• Complete the following
(1) List every line in the SQL event query text that contains "cycle_id", in order of appearance.
(2) Use the SQL event query text to answer these short questions.
(a) In which language would the stumped writer much prefer to do it?
(b) What kind of changes does the final solution have from the accepted answer?
(c) What does the text suggest finding first?

• Given passage

----

And I'm stumped. I understand how to write this in a client-side language, but not in SQL. I'd much prefer to do it in SQL. If someone can show me how, or point me in the right direction, that would be fantastic.
Here's a final solution with a couple of small syntax changes from the accepted answer.
SELECT event.*
FROM data.event
JOIN (
SELECT cycle_id,
COALESCE(
MIN(dts) FILTER (WHERE state = 'Storage'),
MIN(dts) FILTER (WHERE state = 'Waiting After Quality')) as upto
FROM data.event
GROUP BY cycle_id
) last_events USING (cycle_id)
WHERE dts <= upto
ORDER BY cycle_id,
dts
I'd suggest first finding the timestamps per cycle up-to-and-including which you want to select the events:
SELECT
cycle_id,
COALESCE(
MIN(dts) FILTER (WHERE state = "Storage"),
MIN(dts) FILTER (WHERE state = "Waiting After Quality")

----

• Dataset extract
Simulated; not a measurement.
{"material": "amorphous SiO₂/largely crystalline HfO₂ with an oxide layer of 75% Ba and 25% V", "family": "dipole layers between amorphous silica and largely crystalline hafnia", "design": {"dopant": "V", "codopant": "Ba", "share": 75}, "added_cations_1e14_per_cm2": {"Ba": 5.44, "V": 1.81}, "method": "Learned potentials made this structure. NEP89 quenched the two films, and PET-MAD relaxed them, and then, with every mass set to 25 u, melted the middle of the stack at 5000 K, held it at 3200 K for 4.5 ps, cooled it to 1400 K in 9 ps and then to 100 K, and relaxed it. r²SCAN at 500 eV (PAW, Γ point, dipole correction) then relaxed it for up to 12 steps, towards 0.12 eV/Å. Atoms tagged 0 stayed where the potentials put them, and those tagged 2 moved as one body. The undoped stacks' and crystalline oxides' values were calculated beforehand in the DFT code, with the same PAW files. A threshold shift is the vacuum step of a blank, which is the same stack with a layer of HfO₂, less this stack's.", "check_against_measurements": "This method missed its check: for six elements, differences between mean shifts were 0.32 V off, where 0.25 was allowed and predicting no change gives 0.44. That supports a large change's direction, and not its size. The other quantities are unchecked. No measured shift was compared for Ba. No measured shift was compared for V.", "limits": "There is no silicon channel, gate metal or fixed charge, and the layer was put at the interface by hand. The potentials have no explicit long-range electrostatics. PET-MAD's energies favour large dipoles more than r²SCAN's do, so it probably exaggerates differences between layers. The slab's free faces can set its gap. The melt's height is fixed by an assumed volume for each oxide, which the added thickness mostly repeats.", "note": "This is one small glass. Its step scatters from glass to glass by 0.6 to 1.2 V, depending on the layer, so only the mean of many is a prediction. A state's shares are as the DFT code divides it among the atoms, and another division would give other shares.", "zero_of_the_shifts": "The blank only adds HfO₂ to HfO₂, which should shift nothing, yet its vacuum step lies 0.26 ± 0.05 V from that of the stack with no layer, for an unknown cause. So the zero of these shifts is unsure by about that much, and those from the blank were mostly more negative than the measured ones.", "threshold_shift_of_all_cells_V": {"mean": -1.229, "standard_error": 0.091, "cells": 128, "mean_from_the_stack_with_no_layer": -0.965}, "r2SCAN": {"vacuum_step_hafnia_less_silica_eV": -0.706, "slab_gap_eV": 1.978, "highest_filled_state_shares": {"O": 0.94, "Si": 0.0, "Hf": 0.03, "V": 0.01, "Ba": 0.02}, "lowest_empty_state_shares": {"O": 0.27, "Si": 0.0, "Hf": 0.03, "V": 0.69, "Ba": 0.0}, "threshold_shift_V": -1.123, "largest_force_left_eV_per_angstrom": 0.109, "dopants": {"Ba": {"effective_coordination_number": 4.86, "oxygen_bond_angstrom": 2.654, "share_of_its_oxygens_on_Si": 0.64, "share_of_its_oxygens_on_Hf": 0.4}, "V": {"effective_coordination_number": 4.05, "oxygen_bond_angstrom": 1.74, "share_of_its_oxygens_on_Si": 0.11, "share_of_its_oxygens_on_Hf": 0.78}}, "Si_O_Si_bridges": 43, "oxygens_on_one_Si": 10, "O_O_bonds": 0}, "structure_from_the_learned_potentials": {"cell_angstrom": [10.5, 10.5, 30.0], "elements": "O O Si O O Si O O O O Si Si O Si O O Si Si Si O Si O O O Si Si O O O O Si Si O O O O Si O O O O O Si O Si Si O Si O O O O Si O O O O O O O O Si O Si Si Si O O Si O O O O O Hf O O O O O O Hf Hf Hf Hf O Hf Hf O O O O O O O Hf O Hf O O O O O O Hf O Hf Hf O O Hf O Hf O O O O O Hf Hf Hf O O Hf O O O Hf O O O Hf Hf O O Hf O O O O Hf Hf O O O V O Ba O O Ba Ba O O Ba O Ba O Ba O O V O", "tags": "1001110011011110011100101001010001101000000101000011000101100111111101012112212121111221111122222121122112221122212211111111222211122122121122221111111111111111111", "positions_angstrom": [[9.398, 6.979, 11.401], [4.109, 6.675, 7.517], [1.584, 4.051, 8.041], [7.512, 1.197, 14.339], [7.266, 5.549, 11.14], [1.862, 4.749, 11.211], [2.352, 7.379, 5.764], [8.678, 5.124, 7.658], [2.751, 10.198, 9.953], [8.211, 3.69, 9.603], [1.629, 8.667, 6.485], [8.325, 6.112, 12.28], [0.442, 8.152, 13.177], [2.24, 8.624, 9.637], [7.616, 9.582, 10.107], [1.655, 8.47, 8.111], [7.398, 9.168, 8.574], [10.415, 9.488, 14.02], [8.418, 1.096, 13.048], [5.743, 3.485, 10.702], [3.836, 0.393, 6.342], [2.869, 3.189, 7.573], [4.224, 2.27, 12.744], [0.127, 3.354, 7.876], [10.248, 3.757, 13.32], [7.943, 5.652, 6.294], [7.91, 9.407, 5.474], [0.896, 8.588, 10.61], [6.96, 10.434, 7.653], [1.424, 6.228, 11.656], [5.672, 6.67, 7.937], [6.789, 10.482, 6.033], [5.194, 10.15, 5.792], [3.369, 7.64, 10.083], [5.93, 9.584, 12.304], [5.534, 3.272, 6.699], [0.395, 7.502, 11.712], [0.074, 8.82, 5.997], [6.182, 8.06, 8.633], [6.534, 6.389, 6.606], [7.602, 4.289, 5.421], [2.514, 9.981, 6.09], [3.943, 3.288, 6.343], [5.426, 0.429, 10.112], [9.007, 8.393, 6.199], [6.606, 10.423, 11.137], [3.984, 0.674, 7.948], [2.973, 6.073, 6.511], [8.116, 2.613, 7.324], [3.692, 1.853, 5.589], [8.694, 4.652, 15.994], [1.569, 4.362, 9.664], [9.042, 3.619, 8.172], [3.614, 4.779, 5.689], [7.008, 1.477, 5.388], [0.365, 3.86, 14.856], [8.846, 6.849, 5.647], [1.026, 3.757, 12.257], [7.4, 6.854, 13.314], [8.65, 8.45, 7.798], [5.913, 5.393, 8.905], [3.961, 0.726, 9.545], [9.219, 4.93, 12.978], [10.202, 4.169, 16.379], [4.305, 3.053, 11.374], [6.807, 4.486, 10.007], [9.384, 10.272, 12.923], [3.502, 2.143, 10.22], [7.038, 2.917, 6.158], [9.565, 2.321, 13.03], [1.665, 5.462, 7.262], [3.45, 4.493, 11.472], [0.509, 5.975, 24.605], [0.674, 10.253, 17.539], [2.719, 4.426, 20.439], [8.149, 7.716, 22.597], [5.429, 0.721, 22.792], [1.562, 6.205, 20.395], [8.194, 2.464, 24.551], [3.969, 9.465, 21.018], [0.504, 2.475, 24.61], [5.889, 9.197, 18.488], [2.815, 7.853, 20.342], [10.487, 5.827, 19.159], [5.353, 6.022, 19.175], [0.502, 9.477, 24.612], [6.902, 4.215, 24.178], [7.944, 7.708, 20.398], [9.216, 9.491, 21.005], [4.011, 2.39, 17.055], [7.046, 2.356, 20.768], [1.006, 3.99, 19.447], [8.149, 4.213, 22.593], [8.194, 9.461, 24.557], [5.428, 4.22, 22.788], [1.651, 7.726, 24.183], [0.179, 0.723, 22.794], [2.851, 0.513, 20.465], [2.899, 7.732, 22.596], [3.734, 2.454, 20.553], [9.245, 1.073, 19.182], [8.149, 0.712, 22.598], [5.428, 7.724, 22.79], [9.607, 2.893, 20.843], [5.095, 2.407, 18.622], [0.177, 7.725, 22.796], [4.313, 2.471, 23.077], [6.9, 7.716, 24.181], [6.104, 9.462, 16.606], [1.157, 1.504, 19.779], [1.649, 0.725, 24.186], [8.198, 5.96, 24.551], [9.565, 2.47, 23.08], [6.702, 2.424, 17.25], [5.752, 2.469, 24.605], [2.945, 9.477, 24.556], [0.501, 5.361, 17.139], [1.423, 9.486, 20.482], [7.776, 4.213, 20.584], [10.242, 9.546, 19.229], [7.268, 4.252, 17.334], [8.027, 9.597, 18.731], [3.746, 4.632, 18.78], [7.573, 0.442, 20.446], [2.9, 4.223, 22.592], [2.95, 5.976, 24.547], [2.947, 2.478, 24.554], [9.567, 5.969, 23.079], [5.754, 5.468, 17.01], [6.864, 7.317, 18.611], [4.036, 6.023, 20.92], [9.563, 9.472, 23.083], [6.898, 0.716, 24.183], [6.596, 9.165, 20.734], [5.756, 5.969, 24.602], [4.317, 5.972, 23.074], [9.317, 5.895, 20.926], [0.179, 4.22, 22.794], [1.768, 8.004, 18.426], [5.816, 0.63, 19.21], [1.654, 4.223, 24.181], [4.312, 9.473, 23.081], [5.752, 9.468, 24.609], [2.9, 0.73, 22.599], [7.54, 1.152, 11.673], [10.384, 2.474, 19.344], [9.639, 7.648, 19.018], [8.688, 0.686, 16.533], [1.134, 0.008, 14.17], [9.556, 9.049, 15.286], [3.164, 4.584, 16.332], [1.405, 0.97, 11.988], [4.334, 7.786, 18.935], [2.923, 9.168, 16.1], [5.146, 7.269, 11.726], [3.323, 10.424, 18.547], [7.684, 7.476, 15.754], [8.765, 4.56, 18.79], [4.983, 0.623, 14.774], [10.238, 2.833, 17.353], [6.218, 4.101, 19.173], [2.233, 9.445, 17.528], [6.729, 6.01, 20.738]]}, "structure_after_r2SCAN": {"cell_angstrom": [10.5, 10.5, 30.0], "elements": "O O Si O O Si O O O O Si Si O Si O O Si Si Si O Si O O O Si Si O O O O Si Si O O O O Si O O O O O Si O Si Si O Si O O O O Si O O O O O O O O Si O Si Si Si O O Si O O O O O Hf O O O O O O Hf Hf Hf Hf O Hf Hf O O O O O O O Hf O Hf O O O O O O Hf O Hf Hf O O Hf O Hf O O O O O Hf Hf Hf O O Hf O O O Hf O O O Hf Hf O O Hf O O O O Hf Hf O O O V O Ba O O Ba Ba O O Ba O Ba O Ba O O V O", "tags": "1001110011011110011100101001010001101000000101000011000101100111111101012112212121111221111122222121122112221122212211111111222211122122121122221111111111111111111", "positions_angstrom": [[9.455, 6.93, 11.286], [4.109, 6.675, 7.517], [1.584, 4.051, 8.041], [7.549, 1.058, 14.222], [7.266, 5.561, 11.117], [1.925, 4.704, 11.165], [2.352, 7.379, 5.764], [8.678, 5.124, 7.658], [2.844, 10.118, 9.937], [8.237, 3.699, 9.605], [1.629, 8.667, 6.485], [8.394, 6.088, 12.21], [0.444, 8.014, 13.157], [2.311, 8.558, 9.618], [7.674, 9.547, 10.096], [1.655, 8.47, 8.111], [7.398, 9.168, 8.574], [10.575, 9.455, 13.886], [8.476, 1.016, 12.955], [5.778, 3.45, 10.635], [3.836, 0.393, 6.342], [2.869, 3.189, 7.573], [4.407, 2.351, 12.782], [0.127, 3.354, 7.876], [10.317, 3.691, 13.157], [7.943, 5.652, 6.294], [7.91, 9.407, 5.474], [0.983, 8.536, 10.611], [6.96, 10.434, 7.653], [1.483, 6.16, 11.66], [5.672, 6.67, 7.937], [6.789, 10.482, 6.033], [5.194, 10.15, 5.792], [3.431, 7.554, 10.036], [5.954, 9.572, 12.25], [5.534, 3.272, 6.699], [0.445, 7.424, 11.672], [0.074, 8.82, 5.997], [6.182, 8.06, 8.633], [6.534, 6.389, 6.606], [7.602, 4.289, 5.421], [2.514, 9.981, 6.09], [3.943, 3.288, 6.343], [5.499, 0.415, 10.053], [9.007, 8.393, 6.199], [6.652, 10.399, 11.096], [3.984, 0.674, 7.948], [2.973, 6.073, 6.511], [8.116, 2.613, 7.324], [3.692, 1.853, 5.589], [8.938, 4.578, 15.628], [1.632, 4.369, 9.625], [9.042, 3.619, 8.172], [3.614, 4.779, 5.689], [7.008, 1.477, 5.388], [0.603, 3.807, 14.599], [8.846, 6.849, 5.647], [1.039, 3.63, 12.046], [7.532, 6.85, 13.283], [8.65, 8.45, 7.798], [5.913, 5.393, 8.905], [4.015, 0.688, 9.545], [9.293, 4.859, 12.804], [10.444, 4.196, 16.089], [4.377, 3.035, 11.372], [6.823, 4.492, 9.99], [9.483, 10.218, 12.813], [3.539, 2.079, 10.268], [7.038, 2.917, 6.158], [9.598, 2.258, 12.977], [1.665, 5.462, 7.262], [3.502, 4.463, 11.459], [0.809, 5.953, 24.206], [1.09, 10.143, 17.18], [2.961, 4.377, 20.084], [8.45, 7.695, 22.198], [5.729, 0.699, 22.393], [1.809, 6.153, 20.17], [8.494, 2.443, 24.152], [4.284, 9.378, 20.607], [0.804, 2.454, 24.212], [5.82, 9.261, 18.282], [2.974, 7.818, 20.057], [10.822, 5.978, 18.757], [5.558, 6.024, 18.844], [0.802, 9.456, 24.213], [7.202, 4.194, 23.779], [8.135, 7.696, 20.053], [9.512, 9.406, 20.6], [4.231, 2.312, 16.814], [7.481, 2.382, 20.23], [1.278, 4.099, 18.995], [8.45, 4.192, 22.194], [8.494, 9.44, 24.158], [5.729, 4.199, 22.389], [1.952, 7.705, 23.784], [0.479, 0.701, 22.396], [3.276, 0.498, 20.032], [3.199, 7.71, 22.197], [4.098, 2.471, 20.292], [9.787, 0.993, 18.92], [8.449, 0.691, 22.2], [5.729, 7.702, 22.391], [9.989, 2.948, 20.418], [5.369, 2.504, 18.339], [0.477, 7.704, 22.397], [4.614, 2.45, 22.679], [7.2, 7.695, 23.782], [6.107, 9.475, 16.418], [1.71, 1.663, 19.36], [1.95, 0.704, 23.787], [8.499, 5.939, 24.153], [9.865, 2.448, 22.681], [6.94, 2.47, 16.962], [6.053, 2.447, 24.206], [3.245, 9.456, 24.157], [0.77, 5.414, 16.746], [1.744, 9.563, 20.049], [8.136, 4.278, 20.158], [10.484, 9.461, 18.826], [7.488, 4.315, 16.964], [8.22, 9.795, 18.318], [4.04, 4.516, 18.444], [7.871, 0.435, 20.034], [3.2, 4.202, 22.193], [3.25, 5.954, 24.148], [3.247, 2.457, 24.155], [9.867, 5.948, 22.68], [5.966, 5.513, 16.662], [6.91, 7.466, 18.343], [4.292, 5.973, 20.547], [9.863, 9.451, 22.684], [7.198, 0.694, 23.784], [6.864, 9.206, 20.401], [6.056, 5.948, 24.203], [4.617, 5.951, 22.675], [9.622, 5.923, 20.535], [0.479, 4.199, 22.395], [1.672, 7.815, 18.223], [5.871, 0.684, 19.043], [1.954, 4.202, 23.782], [4.612, 9.451, 22.682], [6.052, 9.447, 24.21], [3.2, 0.708, 22.2], [7.619, 1.121, 11.575], [10.807, 2.487, 18.97], [9.644, 7.638, 18.559], [8.927, 0.834, 16.309], [1.359, -0.098, 13.825], [9.785, 9.162, 15.228], [3.385, 4.478, 15.992], [1.246, 0.901, 11.663], [4.32, 7.666, 18.514], [3.032, 8.723, 15.786], [5.175, 7.246, 11.789], [3.668, 10.151, 18.112], [7.838, 7.66, 15.723], [9.012, 4.747, 18.338], [5.004, 0.603, 14.701], [10.534, 2.863, 17.07], [6.521, 4.187, 18.821], [2.478, 9.138, 17.234], [6.988, 6.01, 20.397]]}, "run_times": ["melt and quench of 2 cells with the learned potential PET-MAD, 64 runs (163 atoms): 2,195 to 5,053 s each on 4 vCPUs (AMD EPYC, Intel Xeon).", "r²SCAN relaxation, 128 runs (163 atoms): 127 to 901 s each on 16 vCPUs (AMD EPYC, Intel Xeon).", "HSE06 single point, 4 runs (163 atoms): 440 to 866 s each on 16 vCPUs (AMD EPYC, Intel Xeon)."]}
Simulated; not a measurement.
{"formula": "C16H9ClF3N3O2", "space_group": "Pc", "property": "relaxed structure and formation energy", "method": {"name": "r²SCAN+rVV10", "program": "dft", "known_error": "On molecular and organic crystals with hydrogen in our tests, none with a Hubbard U, it put 14 formation energies 0.1 eV per atom below their measured enthalpies, and made volumes 5% too small, on average. Its competing phases and elements may have used any of our builds. Put on one zero, their energies agreed within 0.13 meV per atom in nine of ten, but about one magnetic run in fifty ended in another state."}, "notes": ["The hull is built from a list of measured and predicted phases of these elements, in the same method. Most of those were relaxed by a learned potential and then loosely by DFT, which in a few left the potential's cell as it was.", "The formation energy leaves out zero-point energy, which matters with so much hydrogen, and in our tests those of compounds rich in N–H bonds lay 0.06 to 0.19 eV per atom below their measured enthalpies.", "The cohesive energy is relative to free atoms, and not to free molecules.", "An organic compound can lie far above the hull and still keep, since its bonds change only over high barriers.", "The groups are judged by their atoms' distances, and leave out bonds to metals.", "A label such as C1 counts that element's sites, in the structure's order.", "The formation energy is relative to graphite, H₂ molecules, O₂ molecules, N₂ molecules, Cl₂ molecules and F₂ molecules.", "Our list of phases has no other structure of this formula, so none was compared.", "In a crystal of molecules, the gap in r²SCAN+rVV10 was typically 35 to 45% narrower than by G₀W₀ in our tests."], "caution": "Some of these results are doubtful; see the notes after them.", "structure": {"cell": {"a": 10.622, "b": 5.037, "c": 13.647, "beta": 92.39}, "sites": [["C", "2a", 0, 0.0077, 0], ["C", "2a", 0.0162, 0.0643, 0.0994], ["C", "2a", 0.0653, 0.197, 0.4568], ["C", "2a", 0.0976, 0.0912, 0.6567], ["C", "2a", 0.1476, 0.3496, 0.5146], ["C", "2a", 0.1636, 0.2996, 0.6151], ["C", "2a", 0.2401, 0.4763, 0.6777], ["C", "2a", 0.3451, 0.3586, 0.1559], ["C", "2a", 0.4586, 0.4443, 0.5262], ["C", "2a", 0.5028, 0.2948, 0.8737], ["C", "2a", 0.5298, 0.4933, 0.4368], ["C", "2a", 0.5718, 0.2611, 0.7904], ["C", "2a", 0.6256, 0.3143, 0.4163], ["C", "2a", 0.6689, 0.4362, 0.7721], ["C", "2a", 0.696, 0.3505, 0.3344], ["C", "2a", 0.7464, 0.4011, 0.6841], ["H", "2a", 0.0509, 0.2412, 0.3795], ["H", "2a", 0.1094, 0.0536, 0.7348], ["H", "2a", 0.1961, 0.5132, 0.4811], ["H", "2a", 0.4392, 0.1493, 0.0527], ["H", "2a", 0.4269, 0.1574, 0.8875], ["H", "2a", 0.5491, 0.0992, 0.7409], ["H", "2a", 0.6459, 0.1508, 0.4659], ["H", "2a", 0.7721, 0.215, 0.3196], ["H", "2a", 0.9647, 0.2258, 0.1311], ["O", "2a", 0.2942, 0.2831, 0.3023], ["O", "2a", 0.4444, 0.2209, 0.5601], ["N", "2a", 0.2114, 0.4748, 0.2684], ["N", "2a", 0.3765, 0.2145, 0.2325], ["N", "2a", 0.4096, 0.3361, 0.0699], ["Cl", "2a", 0.8951, 0.1969, 0.9286], ["F", "2a", 0.7156, 0.4196, 0.1132], ["F", "2a", 0.7337, 0.1591, 0.6436], ["F", "2a", 0.8703, 0.4367, 0.7064]], "relaxed_in": "r²SCAN+rVV10", "before_relaxation": {"source": "a measured one from the Crystallography Open Database", "space_group": "Pc", "cell": {"a": 11.115, "b": 5.008, "c": 14.112, "beta": 92.28}, "sites": [["C", "2a", 0, 0.002, 0], ["C", "2a", 0.007, 0.0269, 0.0957], ["C", "2a", 0.0673, 0.192, 0.4573], ["C", "2a", 0.0844, 0.123, 0.6535], ["C", "2a", 0.1462, 0.347, 0.5094], ["C", "2a", 0.1567, 0.313, 0.6077], ["C", "2a", 0.2313, 0.49, 0.6684], ["C", "2a", 0.3314, 0.342, 0.1493], ["C", "2a", 0.4446, 0.4485, 0.527], ["C", "2a", 0.4903, 0.3095, 0.8754], ["C", "2a", 0.516, 0.4944, 0.4408], ["C", "2a", 0.5591, 0.2785, 0.7975], ["C", "2a", 0.6084, 0.3237, 0.4289], ["C", "2a", 0.6545, 0.447, 0.7868], ["C", "2a", 0.6797, 0.3502, 0.3495], ["C", "2a", 0.7263, 0.429, 0.699], ["H", "2a", 0.0587, 0.2177, 0.3921], ["H", "2a", 0.0889, 0.1001, 0.7189], ["H", "2a", 0.1928, 0.4735, 0.4796], ["H", "2a", 0.4033, 0.179, 0.0364], ["H", "2a", 0.4254, 0.196, 0.8839], ["H", "2a", 0.5414, 0.1458, 0.753], ["H", "2a", 0.6247, 0.1894, 0.4731], ["H", "2a", 0.7426, 0.2323, 0.3396], ["H", "2a", 0.9574, 0.1509, 0.1239], ["O", "2a", 0.2861, 0.2744, 0.2918], ["O", "2a", 0.4292, 0.2307, 0.5566], ["N", "2a", 0.2017, 0.4549, 0.2541], ["N", "2a", 0.3676, 0.2174, 0.2201], ["N", "2a", 0.3955, 0.33, 0.0645], ["Cl", "2a", 0.8982, 0.1886, 0.933], ["F", "2a", 0.6885, 0.4149, 0.1297], ["F", "2a", 0.7241, 0.1826, 0.6598], ["F", "2a", 0.8408, 0.4766, 0.7163]]}}, "values": {"formation_energy_eV_per_atom": -0.251, "energy_above_hull_meV_per_atom": 353, "cohesive_energy_eV_per_atom": 5.2, "band_gap_eV": 3.21, "gap_is_direct": true, "least_direct_gap_eV": 3.21, "density_g_per_cm3": 1.67, "volume_Å3_per_atom": 10.73, "magnetic_order": "none", "covalent_groups_of_non_metals_per_formula_unit": {"C16H9ClF3N3O2": 1}, "dimensions_of_bonding": 0, "is_polar": true, "nearest_neighbours_Å": {"H–N": 1.02, "C–H": 1.08, "C–O": 1.23, "C–N": 1.31, "C–F": 1.34, "O–N": 1.36, "C–C": 1.38, "C–Cl": 1.73}, "neighbours": {"C1": "2 C at 1.39 Å (122° apart) and 1 Cl at 1.73 Å", "C2, C3, C4, C5, C10, C12, C13 and C15": "1 H at 1.08 Å and 2 C at 1.38 to 1.40 Å (C–C–C 119 to 121°)", "C6, C11 and C14": "3 C at 1.39 to 1.49 Å", "C7": "1 N at 1.31 Å and 2 C at 1.43 and 1.46 Å", "C8": "2 N at 1.31 and 1.39 Å and 1 C at 1.43 Å", "C9": "1 O at 1.23 Å, 1 N at 1.37 Å and 1 C at 1.48 Å", "C16": "3 F (1 at 1.34 and 2 at 1.35 Å) and 1 C at 1.49 Å", "H1, H2, H3, H5, H6, H7, H8 and H9": "1 C at 1.08 Å", "H4": "1 N at 1.02 Å, facing 1 O at 1.87 Å (N–H···O 156°)", "O1": "2 N at 1.36 and 1.37 Å (111° apart)", "O2": "1 C at 1.23 Å", "N1 and N2": "1 C at 1.31 Å and 1 O at 1.36 to 1.37 Å (C–N–O 106°)", "N3": "1 H at 1.02 Å and 2 C at 1.37 and 1.39 Å (C–N–C 121°)", "Cl": "1 C at 1.73 Å", "F1, F2 and F3": "1 C at 1.34 to 1.35 Å"}, "lowest_mixture_of_other_formulas": [{"formula": "C", "share_of_atoms": 0.44}, {"formula": "NH4(HF)3F", "space_group": "R3c", "share_of_atoms": 0.252, "formation_energy_eV_per_atom": -1.365, "structure_is_from": "the Materials Project"}, {"formula": "NH4Cl", "space_group": "P-43m", "share_of_atoms": 0.176, "formation_energy_eV_per_atom": -0.706, "structure_is_from": "the Materials Project"}, {"formula": "CO2", "space_group": "Pa-3", "share_of_atoms": 0.088, "formation_energy_eV_per_atom": -1.384, "structure_is_from": "the Materials Project"}, {"formula": "N2", "space_group": "P4_2/mnm", "share_of_atoms": 0.038, "formation_energy_eV_per_atom": -0.047, "structure_is_from": "the Materials Project"}, {"formula": "CF4", "space_group": "C2/c", "share_of_atoms": 0.005, "formation_energy_eV_per_atom": -2.036, "structure_is_from": "the Materials Project"}], "energy_above_that_mixture_meV_per_atom": 353}, "measured": ["Measured at an unlisted temperature: a = 11.115 Å, b = 5.008 Å, c = 14.112 Å and β = 92.28° (Masciocchi et al., MedChemComm, 2012; COD 7112577). The relaxed volume is 7.1% smaller. In the measured cell, the relaxed fractional coordinates put the farthest atom 0.40 Å from its measured place. One C atom's nearest O in the measured crystal lies at 1.18 Å, and in the relaxed one those two lie 1.23 Å apart. Either the calculation or the measurement may be at fault, since published coordinates are often much less sure than the cell."], "notes_on_the_results": {"notes": ["DFT reaches this structure both by itself and after a learned potential has taken the relaxation's first steps. No distortion of lower symmetry was looked for, except any that an order of spins or orbitals brings, so the crystal may be unstable against one.", "The crystal's relaxation moved far from the starting structure.", "Its volume ends 7% smaller than in the measured structure from which it began. The calculation leaves out thermal and zero-point expansion.", "The strongest bonds, judged by their lengths, form separate C₁₆H₉O₂N₃ClF₃ groups, and the shortest contact between those is H–O at 1.87 Å. Between atoms other than H it is O–N at 2.83 Å.", "No moments survive from a start with parallel spins.", "The band gap is direct, at the zone-boundary point k = (0.5, 0.5, 0). Here k is in the reciprocal axes of the conventional cell."]}, "run_times": {"relaxation_and_ground_state": ["The learned potential PET-MAD, first guess at the structure, which DFT may not use (68 atoms): 43 s on 4 vCPUs (AMD EPYC).", "r²SCAN+rVV10 single point, 2 runs (68 atoms, 12 k-points, spin-polarised): 31 to 46 s each on 16 vCPUs (Intel Xeon).", "r²SCAN+rVV10 relaxation, 3 runs (68 atoms): from 54 s (8 k-points, 11 steps) to 1.7 min (12 k-points, 14 steps) on 16 vCPUs (Intel Xeon), summing to 3.5 min.", "r²SCAN+rVV10 single point with band energies, 3 runs (68 atoms, 16 k-points): from 23 s (bands at 17 k-points) to 59 s (bands at 42 k-points) on 16 vCPUs (Intel Xeon), summing to 1.9 min.", "Together these used 1.8 vCPU-hours."]}}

----

• Your responses
(1)
- SELECT cycle_id,
- GROUP BY cycle_id
- ) last_events USING (cycle_id)
- ORDER BY cycle_id,
- cycle_id,

(2)
(a) SQL
(b) A couple of small syntax changes
(c) The timestamps per cycle up to and including which you want to select the events